AIX

AIX

Connect with fellow AIX users and experts to gain knowledge, share insights, and solve problems.

 View Only
Expand all | Collapse all

Strange ping behaviour - A can ping B, B cannot ping A

  • 1.  Strange ping behaviour - A can ping B, B cannot ping A

    Posted Tue May 07, 2013 03:18 PM

    Originally posted by: SamuraiMark


    One of my client LPARs cannot talk to my NFS server, so my users cannot log in. This happens every "once in a while". Situation Three LPARs, A (client), B (NFS) and C (NIM). Users cannot SSH into A because A cannot mount home directories from B. All three LPARs are in the same frame, and all three have IP addresses on the same VLAN.

    Ping tests:

    • A and B can both ping C.
    • B (NFS) can ping A.
    • A (client) cannot ping B.

    After "a while" the situation corrects itself and A can talk to B normally.

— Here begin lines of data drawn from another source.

When Pb2TiSnO6 (lead titanium tin oxide) (space group Fm-3m, #225) is calculated with GGA-PBEsol (remark: doubtful), the hole effective mass mh* harmonically averaged over directions is 1.503 m₀.

We ran PET-OMat-S (machine-learned potential) on CHf2N3Zr2 (space group R3m, #160) (uniaxially strained by +1% along [0001]) and found that its cell volume per atom is 12 Å³ per atom.

We ran GGA-PBE on B4CCo10Te (space group I422, #97) (-1% biaxial strain parallel to (001)) and found that its lattice strain Δd/d0 of the (001) planes is 0.966 %.

We ran MACE-MPA-0 (machine-learned potential) on NbCrN2 (niobium chromium nitride) (space group P-6m2, #187) and found that its lowest ω_opt(Γ) (< 0 if imaginary) is 162.3 cm⁻¹.

We ran WC on WMoN (space group Imma) (+4.5% shear strain between [100] and [001]) and found that its electronic DOS in a window of about ±0.2 eV centered on the Fermi energy is 0.505 states/eV per atom.

When BaAg2ZrTe4 (space group Cmm2) is calculated with r²SCAN, the formation energy from the elements is -0.9 eV/atom.

We ran GGA-PBE on CCa2Si3 (space group R32, #155) (uniaxially strained by +2.4% along [1-100]) and found that its mean strain normal to the load axis is -0.747 %.

We ran rev-vdW-DF2 on BiSbTe3 (space group R3m) and found that its lowest ω_opt(Γ) (< 0 if imaginary) is 43.28 cm⁻¹.

When PbSnI4 (lead tin iodide) (space group C2/m, #12) is calculated with rev-vdW-DF2, the D_calc is 5.466 g/cm³, the ⟨dNN⟩ is 3.214 Å, the cell length a is 14.46 Å, the unit cell dimension b is 4.535 Å, the cell parameter along the c axis is 7.853 Å and the β (conventional cell) is 100.4 deg.

We ran LDA on CaMg2Sb2 (calcium magnesium antimonide) (space group P-3m1, #164) (+2.4% biaxial strain parallel to (10-10)) and found that its cell volume per atom is 28 Å³ per atom. As measured, unstrained CaMg2Sb2 (P-3m1) has a volume of 28.51 Å³/atom (diffraction).

We ran GGA-PBE on As2In3Sb (space group Cm, #8) and found that its formation energy from the elements is -0.2 eV/atom.

When ZrPtSi (zirconium platinum silicide) (space group Pnma, #62) (-1.5% biaxial strain parallel to (001)) is calculated with MACE-MPA-0 (machine-learned potential), the cell volume per atom is 16 Å³ per atom. In experiments on unstrained ZrPtSi (Pnma), the volume is 16.17 Å³/atom (295 K, diffraction).

We ran PBE+U on Rb3PdCoO4 (rubidium palladium cobalt oxide) (space group Cmcm, #63) and found that its cell length a is 6.356 Å, its unit cell dimension b is 9.861 Å and its cell parameter along the c axis is 11.13 Å.

We ran vdW-DF-C09 on BaAl2TiO6 (barium aluminum titanium oxide) (space group P4/mmm, #123) and found that its cell volume per atom is 10 Å³ per atom.

When Ca3LaTa3O12 (calcium lanthanum tantalum oxide) (space group R3m, #160) is calculated with AM05, the hole effective mass mh* harmonically averaged over directions is 1.330 m₀.

When rutile tungsten dioxide (+2.4% biaxial strain parallel to (001)) is calculated with GGA-PBEsol (remark: doubtful), the electronic DOS in a window of about ±0.2 eV centered on the Fermi energy is 0.230 states/eV per atom.

When SSe2Sn6Te3 (space group C2, #5) is calculated with GGA-PBE, the cell volume per atom is 30 Å³ per atom.

When the K-Mn-Pt compound K4Mn2Pt7 (space group C2/m, #12) is calculated with GGA-PBE, the cell volume per atom is 22 Å³ per atom.

We ran SevenNet-0 (machine-learned potential) on ScCuCo2S4 (scandium copper cobalt sulfide) (space group P4/mmm, #123) (remark: doubtful: it relaxed to a cell whose proportions differ from the given one's by over 8%) and found that its cell volume per atom is 16 Å³ per atom.

We ran GGA-PBEsol on AlGa3P3Sb (space group P3m1, #156) (in the Ga3AlAs3Sb lattice) and found that its compression modulus is 46 GPa.

We ran MACE-MPA-0 (machine-learned potential) on In6AlAs7 (indium aluminum arsenide) (space group Cm, #8) (uniaxially strained by +0.8% along [100]) and found that its cell volume per atom is 29 Å³ per atom.

We ran GGA-PBEsol on BaSrTi2O6 (space group Amm2) and found that its calculated band gap Eg is 2.1 eV. Measurements on BaSrTi2O6 (alloy, Pm-3m) find a band gap of 3.46 eV (film, optical absorption edge).

When Br3Cs2I3Sn2 (space group Cmmm, #65) (uniaxially strained by -1.5% along [100]) is calculated with GGA-PBEsol, the longest Cs–neighbour distance in the first coordination sphere is 4.896 Å and the mean strain normal to the load axis is 0.180 %.

When ordered Hf0.125Ti0.875Si (space group Pm, #6) (uniaxially strained by -0.5% along [010]) is calculated with r²SCAN, the electronic DOS in a window of about ±0.4 eV centered on the Fermi energy is 0.362 states/eV per atom, the strain energy is 0.309 meV/atom and the uniaxial tensile stress (negative in compression) is -1.116 GPa.

We ran LDA on ZrSiC2 (space group P-6m2) and found that its cell volume per atom is 15 Å³ per atom.

When FeCoB2 (iron cobalt boride) (space group Pmn21, #31) (uniaxially strained by -3% along [010]) is calculated with CHGNet 0.3.0 (machine-learned potential), the strain energy is 3.005 meV/atom and the uniaxial tensile stress (negative in compression) is -3.985 GPa.

When iridium monosilicide (IrSi) (space group Pm-3m, #221) is calculated with GGA-PBEsol, the cell volume per atom is 13 Å³ per atom. Experimentally, IrSi (Pnma) has a volume of 13.99 Å³/atom (diffraction).

When t-zirconium dioxide (uniaxially strained by +2% along [110]) is calculated with GGA-PBEsol, the static relative permittivity is 65. Experimentally, unstrained ZrO2 (tetragonal, P42/nmc) has a static permittivity of 26 (ceramic, 298 K, at 100 kHz).

When Pb3ZnTaP4 (lead zinc tantalum phosphide) (space group P-43m, #215) (at 8 gigapascals) is calculated with GGA-PBE, the cell volume per atom is 25 Å³ per atom.

We ran GGA-PBEsol on gallium(III) nitride (GaN) (space group P-6m2, #187) and found that its cell volume per atom is 10 Å³ per atom. When GaN (P63mc) is measured, the volume is 11.52 Å³/atom (diffraction).

When a sheet of MoTe2 is calculated with PBE0@PBE, the calculated minimum vertical band gap is 2.317 eV.

When AuIn2Sn2Sb (gold indium tin antimonide) (space group R3m, #160) (+1.2% biaxial strain parallel to (0001)) is calculated with PET-MAD-S 1.6 (machine-learned potential), the cell volume per atom is 28 Å³ per atom.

    Ping tests from B to A and C:

    # ping nim.empire.ca
    PING kgnnim01.empire.ca (10.10.2.24): 56 data bytes
    64 bytes from 10.10.2.24: icmp_seq=0 ttl=255 time=0 ms
    64 bytes from 10.10.2.24: icmp_seq=1 ttl=255 time=0 ms
    64 bytes from 10.10.2.24: icmp_seq=2 ttl=255 time=0 ms
    ^C
    --- kgnnim01.empire.ca ping statistics ---
    3 packets transmitted, 3 packets received, 0% packet loss
    round-trip min/avg/max = 0/0/0 ms
    # ping nfs.empire.ca
    PING kgnnfs01.empire.ca (10.10.2.25): 56 data bytes
    64 bytes from 10.10.2.25: icmp_seq=0 ttl=255 time=0 ms
    64 bytes from 10.10.2.25: icmp_seq=1 ttl=255 time=0 ms
    64 bytes from 10.10.2.25: icmp_seq=2 ttl=255 time=0 ms
    ^C
    --- kgnnfs01.empire.ca ping statistics ---
    3 packets transmitted, 3 packets received, 0% packet loss
    round-trip min/avg/max = 0/0/0 ms
    #

    Ping tests from A to B and C:

    # ping nim.empire.ca
    PING kgnnim01.empire.ca (10.10.2.24): 56 data bytes
    64 bytes from 10.10.2.24: icmp_seq=0 ttl=255 time=0 ms
    64 bytes from 10.10.2.24: icmp_seq=1 ttl=255 time=0 ms
    64 bytes from 10.10.2.24: icmp_seq=2 ttl=255 time=0 ms
    ^C
    --- kgnnim01.empire.ca ping statistics ---
    3 packets transmitted, 3 packets received, 0% packet loss
    round-trip min/avg/max = 0/0/0 ms
    # ping nfs.empire.ca
    PING kgnnfs01.empire.ca (10.10.2.25): 56 data bytes
    ^C
    --- kgnnfs01.empire.ca ping statistics ---
    17 packets transmitted, 0 packets received, 100% packet loss
    #

    In the time it too me to write this out, the situation is now corrected, and I did nothing to correct it:

    # ping nfs.empire.ca
    PING kgnnfs01.empire.ca (10.10.2.25): 56 data bytes
    64 bytes from 10.10.2.25: icmp_seq=0 ttl=255 time=0 ms
    64 bytes from 10.10.2.25: icmp_seq=1 ttl=255 time=0 ms
    ^C
    --- kgnnfs01.empire.ca ping statistics ---
    2 packets transmitted, 2 packets received, 0% packet loss
    round-trip min/avg/max = 0/0/0 ms
    #

    My only thought is that the NFS server is temporarily blocking the client via firewalling, but I have no evidence to back that up. Not sure where to go from here. Next time it happens I'll run tcpdump on the NFS box to see if it can see the incoming pings and whether it is responding. Any pointers are appreciated.

    - Mark



  • 2.  Re: Strange ping behaviour - A can ping B, B cannot ping A

    Posted Wed May 15, 2013 11:45 AM

    Originally posted by: GarlandJoseph


    Make sure you don't have a duplicate IP address (check aix error logs).  Also, since they are in the same lan, check your arp caches and compare the mac addresses when you can't ping. 

    So, say node a can't ping node b, check node a's arp cache value(mac address) of node B (arp -an or arp -d <node-b-hostname> ).  Record that value.  Then do arp -d <node-b-hostname>, then ping node b again and look at the value again.  It may still be the same.  In that case, the next time you can ping node b from node a, look in node a's arp cache again and compare the value when it failed against succeeding. 

    This is just one thing to do.